So it's long been theorized that there could exist a form of function that would splice its result into the feed of execution. And now we have it:
weirdness: inliner [x [block!] :refinement] [
either refinement [
'reverse
][
spread compose [append (x) first]
]
]
>> data: [a b c]
>> weirdness data [1 2 3]
== [a b c 1] ; acts like you wrote `append [a b c] first [1 2 3]`
>> data
== [a b c]
>> weirdness:refinement data [1 2 3]
== [1 2 3] ; acts like you wrote `reverse [a b c] [1 2 3]`
>> data
== [c b a]
So you return either an element or a SPLICE! of what you want injected at the callsite. (Or a VOID to have same effect as an empty splice.) If you want things to be bound to things that the INLINER knew about (e.g. the argument X in the case above) then you have to bind it before you give it back as a splice.
NOTE: Here Be Dragons! 
The function interface for what the inliner produced above looks like it only takes one argument, but it winds up being effectively variadic. Here you see it deciding to take one or two.

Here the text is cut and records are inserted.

compound, source, density [g/cm³]
ZnSnSb2 (298 K), measured, 5.7
"Er2Si2O7 (powder, type C (monoclinic))", measured, 5.8
Li3AlAs2 (orthorhombic), measured, 3
"Mg2.11Al0.31Fe0.53Ti0.05Sb0.01BO5 (Pbam, ludwigite, X-ray density)", measured, 3.6
"Cu5FeS4 (P-421c, low-bornite, tetragonal, 298 K)", measured, 5.1
Hf (contains up to 1 wt% Zr), measured, 13
"SiO2 (amorphous, 300 K)", measured, 2.3
"TeO2 (P41212, α (paratellurite))", measured, 6
"P4S7 (monoclinic, 298 K)", measured, 2.2
NbC (face-centred cubic), measured, 7.8
"Pd9Te4 (P21/c, telluropalladinite, calculated from cell)", measured, 11
"Ag3Sb (Pmm2, dyscrasite, calculated from X-ray cell)", measured, 9.8
"Cs2ZnSn3S8 (β, cubic, calculated from X-ray cell)", measured, 3.8
"Ca3Be2Si3O10(OH)2 (P42/n, aminoffite, calculated from cell)", measured, 2.9
"ThB4 (tetragonal, theoretical (X-ray) density)", measured, 8.4
K (293 K), measured, 0.86
"SrSO4 (Pnma, celestine, measured specific gravity)", measured, 4
"ZnAl2(PO4)2(OH)2(H2O)3 (kleemanite, calculated from X-ray cell)", measured, 2.8
"ZnO (P63mc, zincite, X-ray density from cell volume)", measured, 5.7
"AsS (realgar, specific gravity)", measured, 3.6
"Cs2Ga6Ge3Te14 (trigonal, calculated from lattice parameters)", measured, 5.3
Re3B, measured, 20
"NaMgF3 (neighborite, orthorhombic, 291 K)", measured, 3.1
"Be (P63/mmc, hcp)", measured, 1.9
"Pu (monoclinic, 298 K)", measured, 20
KIO4, measured, 3.6
"Zr (Im-3m, β, bcc, 1140 K)", measured, 6.4
"Ba0.5Al3(SO4)2(OH)6 (R-3m, walthierite)", measured, 3
Cr2S3, measured, 3.8
Na2B4O7(H2O)10 (monoclinic), measured, 1.7
Ca2Al2SiO7(H2O)8 (strätlingite), measured, 1.9
"Fe(UO2)2(PO4)2(H2O)8 (P21/m, bassetite, from X-ray cell)", measured, 3.7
By experiment, one obtains for YLiF4 (tetragonal, 298 K) an elastic constant C16 of -7.7 GPa.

Laboratory data

## CaNa2P2O7(H2O)4 (α)
Experimental results
monoclinic angle β: 106.3 °

## TbPO4 (monazite)
Experimental results
monoclinic angle β: 103.93 °

## KNi(H2O)2Al2(PO4)3 (monoclinic)
Experimental results
monoclinic angle β: 108.16 °

## LiV3O8 (layered monoclinic)
Experimental results
monoclinic angle β: 107.83 °

## CsHo(SO4)2(H2O)4
Experimental results
monoclinic angle β: 93.68 °

## OsSbSe (arsenopyrite type, 298 K)
Experimental results
monoclinic angle β: 113.4 °

## Ca2SiO4 (β)
Experimental results
monoclinic angle β: 85.45 °

## Pt5P2 (Pt5P2 type)
Experimental results
monoclinic angle β: 99.17 °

Reported measurements

composition & method & value [1e-3 eV/GPa] \\
\hline
CaMoO4 (I41/a): Initial pressure coefficient dEg/dP of the direct band gap of scheelite CaMoO4: the linear term of a quadratic fit from 0 to 13.9 GPa, Eg = 4.50 - 0.008 P + 0.00019 P^2 (eV, GPa). Negative means that the gap narrows on compression & experiment & -8 \\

Experimental results

compound	shear modulus (experimental) [GPa]
CaF2 (Hill average of single-crystal constants, 295.5 K)	42.8
Fe2SiO4 (Pnma, fayalite (olivine), isotropic average, 298 K)	50.7
MgF2 (P42/mnm, polycrystal, rutile, 298 K)	55.06
Ru	168.6
Mg (P63/mmc, hcp)	17.65
Ti3Al ((1-100) face, relaxed modulus for {1-100}<11-20> slip system, derived from measured elastic constants, not polycrystal average, along [11-20])	47.1
TiAl	66
Zn (hexagonal)	41.9
KMg3AlSi3O10(OH)2 (phlogopite, natural mineral, Aldan)	26.7
B4C (R-3m, B4C type)	184
Mg0.83Fe0.17O (polycrystal)	112.4
MgCO3 (R-3c, calcite type, Hill average of single-crystal stiffnesses, 298 K)	67.93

Note that if you put an infix operator at the beginning of a macro splice, it will not be able to see its left. So if you want an inliner to see the left hand side parameter, the inliner itself has to be infix. It will see the infix parameter, but won't "consume" it:
add1020: infix inliner [] [
return [+ 1020]
]
>> 304 add1020
== 1324
As a general reminder of why you can't decide infix "after the fact"... the concept of a single instruction "step" is one that has a finishing point. If all functions reserved the right to be infix, then that would mean a EVAL of a BLOCK! couldn't be separated into individual evaluation steps...each function would run glued to the last. It would be possible to avoid this if COMMA!s between expressions were enforced so you called out where every expression ended, but we obviously do not want that!